▶ [Problem to solve]
Does the interview with Sebastian Varghese, supplied below, agree with each of these statements? Reply yes or no to each one, and quote the words that decide it.
(a) The solo show 'alluvium' opened at a gallery in fort kochi.
(b) Varghese left for the States before he had completed his BFA.
(c) Varghese felt a strong cultural shock as soon as he reached the States.
Supplied text Start Marker
Wednesday, February 25, 2009

i n t e r v i e w . o u t e r v i e w


'alluvium', a solo of my watercolours opened on sept. 27th 2008 at kashi gallery, fort kochi, kerala.

Following is the edited version of a series of conversations between
Rajan Krishnan and Sebastian Varghese. 


Rajan Krishnan: Tell me Sebastian, about your trajectories in the past few years as an artist, especially in the context of your decision to come back from the United States to India and work from here. Is it because you felt the need to connect back to your geographical and cultural roots? Or, are there more reasons? 

If so, how do you assimilate the experience of staying away for about one and half decades from India, and coming back to your homeland as it goes through a period of high-end economical and cultural changes? 

Sebastian Varghese: Soon after my BFA from College of Fine Arts, Trivandrum, I left for the States in 1994. I stayed in New York and New Jersey for about an year, and later on moved to Dallas, Texas. Reaching the States, I did not feel much of a cultural shock in the beginning, as I was frequently visiting museums and spending time with the works of European masters. However, life outside the museums was entirely different. Even though I had to do odd jobs to support myself, I was preoccupied with my art making in relation with the changed circumstances, and the new experiences.

I tried to incorporate my new observations into the work and did a series called ‘In transit’ which showed certain things about ‘exile,’ my self-imposed Diaspora. For sometime, I drifted between the possibilities of abstraction and figuration; between Marc Rothko and Wayne Thiebaud. It is the pairing of opposites; like the organic and man-made; the physical and metaphysical. I tried to make a chaotic memoir of it all. Now I’m left here with the residue and remains of those days. My work has changed into a process of skimming through all the polarities.
Supplied text End Marker
Dataset records Start Marker
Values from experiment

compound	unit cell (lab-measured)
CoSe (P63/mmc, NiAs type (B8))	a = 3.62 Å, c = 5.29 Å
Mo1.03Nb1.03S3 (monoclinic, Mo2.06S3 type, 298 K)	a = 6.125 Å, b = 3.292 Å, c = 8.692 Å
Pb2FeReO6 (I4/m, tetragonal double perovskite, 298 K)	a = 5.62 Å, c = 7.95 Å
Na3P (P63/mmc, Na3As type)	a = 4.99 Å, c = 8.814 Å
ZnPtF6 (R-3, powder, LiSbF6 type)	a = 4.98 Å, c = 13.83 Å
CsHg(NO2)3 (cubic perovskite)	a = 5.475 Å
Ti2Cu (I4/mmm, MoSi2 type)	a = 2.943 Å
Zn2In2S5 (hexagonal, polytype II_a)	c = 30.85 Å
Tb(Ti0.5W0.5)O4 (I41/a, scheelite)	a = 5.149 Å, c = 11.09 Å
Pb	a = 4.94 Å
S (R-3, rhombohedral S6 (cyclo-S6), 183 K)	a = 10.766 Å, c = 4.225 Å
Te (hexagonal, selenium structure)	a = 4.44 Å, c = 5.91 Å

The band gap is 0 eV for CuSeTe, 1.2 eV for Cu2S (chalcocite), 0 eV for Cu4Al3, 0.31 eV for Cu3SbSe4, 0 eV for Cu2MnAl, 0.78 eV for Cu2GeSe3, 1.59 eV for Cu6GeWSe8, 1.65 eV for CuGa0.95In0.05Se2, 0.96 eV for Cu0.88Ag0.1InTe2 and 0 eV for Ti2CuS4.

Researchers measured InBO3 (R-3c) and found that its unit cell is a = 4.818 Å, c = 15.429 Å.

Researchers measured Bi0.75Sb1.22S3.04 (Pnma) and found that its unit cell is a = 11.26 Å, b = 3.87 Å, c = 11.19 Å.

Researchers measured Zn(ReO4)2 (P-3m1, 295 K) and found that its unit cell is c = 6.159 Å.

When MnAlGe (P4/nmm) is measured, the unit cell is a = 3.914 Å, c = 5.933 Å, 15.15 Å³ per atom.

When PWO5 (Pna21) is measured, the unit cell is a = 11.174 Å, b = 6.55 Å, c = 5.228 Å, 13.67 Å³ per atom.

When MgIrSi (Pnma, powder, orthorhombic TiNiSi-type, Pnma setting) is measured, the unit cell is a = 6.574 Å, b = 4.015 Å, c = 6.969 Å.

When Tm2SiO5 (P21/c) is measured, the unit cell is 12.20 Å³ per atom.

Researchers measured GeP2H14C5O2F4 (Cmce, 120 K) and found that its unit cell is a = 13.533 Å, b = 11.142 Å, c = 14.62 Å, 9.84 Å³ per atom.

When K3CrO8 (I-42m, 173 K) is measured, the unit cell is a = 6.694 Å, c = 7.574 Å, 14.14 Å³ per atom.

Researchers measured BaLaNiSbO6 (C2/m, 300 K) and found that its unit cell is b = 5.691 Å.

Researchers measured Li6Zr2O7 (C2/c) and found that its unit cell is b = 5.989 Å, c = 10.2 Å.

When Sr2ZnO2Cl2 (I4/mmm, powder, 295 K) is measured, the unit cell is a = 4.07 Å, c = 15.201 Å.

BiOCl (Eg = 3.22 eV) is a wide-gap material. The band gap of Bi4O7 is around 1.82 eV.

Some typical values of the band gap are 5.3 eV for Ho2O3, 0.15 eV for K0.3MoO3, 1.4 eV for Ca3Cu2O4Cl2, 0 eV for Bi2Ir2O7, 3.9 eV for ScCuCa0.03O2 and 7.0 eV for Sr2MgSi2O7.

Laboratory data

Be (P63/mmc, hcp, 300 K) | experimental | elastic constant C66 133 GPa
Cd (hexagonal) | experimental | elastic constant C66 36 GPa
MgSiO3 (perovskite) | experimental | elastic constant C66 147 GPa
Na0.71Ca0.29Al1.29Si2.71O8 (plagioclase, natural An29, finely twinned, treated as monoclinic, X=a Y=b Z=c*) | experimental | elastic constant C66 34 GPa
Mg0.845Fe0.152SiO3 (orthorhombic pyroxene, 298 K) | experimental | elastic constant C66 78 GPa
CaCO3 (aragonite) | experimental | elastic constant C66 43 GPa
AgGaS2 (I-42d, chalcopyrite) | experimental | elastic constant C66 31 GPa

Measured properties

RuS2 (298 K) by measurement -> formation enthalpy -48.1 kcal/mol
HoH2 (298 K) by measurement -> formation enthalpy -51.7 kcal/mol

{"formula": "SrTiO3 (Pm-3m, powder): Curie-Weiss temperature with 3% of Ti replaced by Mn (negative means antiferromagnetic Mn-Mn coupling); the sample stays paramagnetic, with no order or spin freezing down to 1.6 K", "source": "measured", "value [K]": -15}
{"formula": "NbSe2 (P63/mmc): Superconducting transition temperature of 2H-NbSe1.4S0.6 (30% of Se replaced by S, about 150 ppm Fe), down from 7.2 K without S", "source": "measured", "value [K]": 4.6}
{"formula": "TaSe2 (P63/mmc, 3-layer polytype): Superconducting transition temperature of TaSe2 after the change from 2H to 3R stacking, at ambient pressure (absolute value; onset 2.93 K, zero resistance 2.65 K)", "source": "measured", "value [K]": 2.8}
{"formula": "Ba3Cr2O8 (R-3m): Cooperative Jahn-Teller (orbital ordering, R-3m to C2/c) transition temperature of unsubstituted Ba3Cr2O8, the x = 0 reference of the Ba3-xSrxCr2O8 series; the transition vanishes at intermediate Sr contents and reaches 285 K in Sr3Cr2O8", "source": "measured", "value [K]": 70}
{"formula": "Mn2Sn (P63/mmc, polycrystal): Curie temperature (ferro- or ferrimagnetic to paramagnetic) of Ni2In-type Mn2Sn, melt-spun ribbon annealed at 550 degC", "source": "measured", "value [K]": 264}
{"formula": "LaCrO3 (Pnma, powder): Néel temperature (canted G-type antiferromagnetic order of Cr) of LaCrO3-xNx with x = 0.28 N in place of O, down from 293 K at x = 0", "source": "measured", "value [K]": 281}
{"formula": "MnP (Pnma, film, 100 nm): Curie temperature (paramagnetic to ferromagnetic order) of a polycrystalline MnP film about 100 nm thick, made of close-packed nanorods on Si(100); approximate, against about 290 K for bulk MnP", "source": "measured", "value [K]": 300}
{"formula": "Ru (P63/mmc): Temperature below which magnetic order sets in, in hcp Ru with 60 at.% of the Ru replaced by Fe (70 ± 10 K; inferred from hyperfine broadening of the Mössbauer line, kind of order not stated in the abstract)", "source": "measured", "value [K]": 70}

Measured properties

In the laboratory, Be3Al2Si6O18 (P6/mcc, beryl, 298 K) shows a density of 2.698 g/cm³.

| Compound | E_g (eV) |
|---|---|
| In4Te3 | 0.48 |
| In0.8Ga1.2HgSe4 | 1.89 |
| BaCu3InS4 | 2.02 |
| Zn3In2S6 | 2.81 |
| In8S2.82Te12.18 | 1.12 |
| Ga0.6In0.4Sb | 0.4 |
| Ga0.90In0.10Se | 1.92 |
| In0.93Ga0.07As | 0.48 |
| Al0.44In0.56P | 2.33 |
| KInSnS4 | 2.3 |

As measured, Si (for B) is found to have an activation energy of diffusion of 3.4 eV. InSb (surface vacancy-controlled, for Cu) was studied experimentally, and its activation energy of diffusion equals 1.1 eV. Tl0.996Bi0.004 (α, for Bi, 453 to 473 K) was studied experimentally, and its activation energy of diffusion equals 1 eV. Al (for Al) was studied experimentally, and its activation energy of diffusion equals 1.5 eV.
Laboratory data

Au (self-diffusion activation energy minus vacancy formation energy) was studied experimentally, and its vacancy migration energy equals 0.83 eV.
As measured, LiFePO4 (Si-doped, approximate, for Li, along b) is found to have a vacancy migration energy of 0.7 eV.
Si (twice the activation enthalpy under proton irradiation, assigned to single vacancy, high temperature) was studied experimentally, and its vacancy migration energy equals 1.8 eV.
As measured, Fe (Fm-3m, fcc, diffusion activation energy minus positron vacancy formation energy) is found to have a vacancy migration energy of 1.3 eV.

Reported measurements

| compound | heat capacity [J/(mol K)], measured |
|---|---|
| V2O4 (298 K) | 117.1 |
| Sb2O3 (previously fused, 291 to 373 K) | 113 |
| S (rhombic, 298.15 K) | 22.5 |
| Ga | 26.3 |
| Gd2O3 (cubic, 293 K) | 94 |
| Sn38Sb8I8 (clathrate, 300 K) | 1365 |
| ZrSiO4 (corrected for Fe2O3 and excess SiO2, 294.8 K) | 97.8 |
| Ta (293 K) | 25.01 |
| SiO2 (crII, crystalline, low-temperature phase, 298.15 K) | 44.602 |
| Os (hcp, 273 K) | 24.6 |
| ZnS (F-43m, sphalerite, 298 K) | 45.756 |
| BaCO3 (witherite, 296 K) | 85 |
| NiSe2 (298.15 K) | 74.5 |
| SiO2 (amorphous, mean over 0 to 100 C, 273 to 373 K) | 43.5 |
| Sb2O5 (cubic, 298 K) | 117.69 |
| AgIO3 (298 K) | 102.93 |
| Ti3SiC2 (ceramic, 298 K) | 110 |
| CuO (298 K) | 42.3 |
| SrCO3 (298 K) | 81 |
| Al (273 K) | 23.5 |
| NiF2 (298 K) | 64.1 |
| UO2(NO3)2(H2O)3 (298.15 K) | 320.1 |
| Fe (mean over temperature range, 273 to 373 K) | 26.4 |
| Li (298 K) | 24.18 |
Dataset records End Marker
▶ [Response to the exercise]
(a) Yes: "'alluvium', a solo of my watercolours opened on sept. 27th 2008 at kashi gallery, fort kochi, kerala."
(b) No: "Soon after my BFA from College of Fine Arts, Trivandrum, I left for the States in 1994."
(c) No: "I did not feel much of a cultural shock in the beginning"